To desecrate such sanctified and hallowed ground with the audacity and irreverence I had the misfortune to witness shocked me, shocked me to my very core.
People (and note the plural, there was not just one person but multiple people) had actually dared to bring into the holy theatrical sanctum that is Covent Garden's Royal Opera House a London Lite. The free tabloid paper thrust into faces and fists each day in the streets. The streets! I tell you. I shall do my utmost to restrain my vitriol in reference to the spelling of 'Lite', and instead direct it very much towards the blasphemy incurred upon the lustrous velvet seats and gloriously plush amphitheatre. The whole thing reeked, positively reeked, of incongruity and insult. It is akin to bringing a burning effigy, accessorised with voodoo dolls and Wicca crystals, into Sunday service, parading it round the font as the altar is set alight and all the sacrificial wine is drunk, then sticking it up the vicar's arse. Such is the sacrilege.

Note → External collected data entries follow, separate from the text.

# Estimates from a network trained on simulations for possibly hypothetical materials (not first-principles results)

[ML-r2SCAN shifted to the HSE06 gap] Ra3Sr2CaO6 (space group C2/m): ideal solar cell efficiency for a 0.5 μm thick absorber with direct absorption only = 0.3 %
[ML-r2SCAN shifted to the HSE06 gap] tetragonal Ca3Sn2O7 (space group I4/mmm): ideal solar cell efficiency for a 0.5 μm thick absorber with direct absorption only = 0.0 %
[ML-r2SCAN+rVV10 shifted to the HSE06 gap] orthorhombic Ba3MgAlP7 (space group Pnma): ideal solar cell efficiency for a 0.5 μm thick absorber with direct absorption only = 21.2 %
[ML-r2SCAN shifted to the HSE06 gap] monoclinic RbCd(SON)3 (space group P21/c): ideal solar cell efficiency for a 0.5 μm thick absorber with direct absorption only = 0.0 %
[ML-r2SCAN+U shifted to the HSE06 gap] triclinic Pt2Si4O11 (space group P-1): ideal solar cell efficiency for a 0.5 μm thick absorber with direct absorption only = 1.3 %
[ML-r2SCAN+rVV10 shifted to the HSE06 gap] tetragonal Tm2Tl6CuI13 (space group P42/m): ideal solar cell efficiency for a 0.5 μm thick absorber with direct absorption only = 2.3 %
[ML-r2SCAN shifted to the HSE06 gap with spin–orbit coupling] orthorhombic SrH2 (space group Pnma): ideal solar cell efficiency for a 0.5 μm thick absorber with direct absorption only = 0.0 %
[ML-r2SCAN shifted to the HSE06 gap] Cu2Ga2TeSe3 (space group C2): ideal solar cell efficiency for a 0.5 μm thick absorber with direct absorption only = 30.6 %
[ML-r2SCAN shifted to the HSE06 gap with spin–orbit coupling] rhombohedral PbCd2I6 (space group R-3m): ideal solar cell efficiency for a 0.5 μm thick absorber with direct absorption only = 4.9 %
[ML-r2SCAN shifted to the HSE06 gap] monoclinic K3La(TaO4)2 (space group P21): ideal solar cell efficiency for a 0.5 μm thick absorber with direct absorption only = 0.1 %
[ML-r2SCAN+rVV10 shifted to the HSE06 gap] tetragonal RbBaAgSnSe4 (space group I-4): ideal solar cell efficiency for a 0.5 μm thick absorber with direct absorption only = 10.9 %
[ML-r2SCAN+rVV10 shifted to the HSE06 gap] Rb2SnBrCl5 (space group I4mm): ideal solar cell efficiency for a 0.5 μm thick absorber with direct absorption only = 0.6 %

To actually come prepared with such a rag for the interval leaves me speechless.
I blocked my eyes to the latest about Livingstone and Kate Moss's new hairstyle and tried very hard to merely sit and soak up the atmosphere of artistic brilliance, steeped in decades of theatrical mastery, when waiting between acts. Despite being surrounded by the tempting rustling.
I twiddled my thimbs and remained resolute. I am a true follower of the faith. A born-again believer in a 'swish night out to see the Ballet, dahling!'. I will not have it besmirched by London Lite.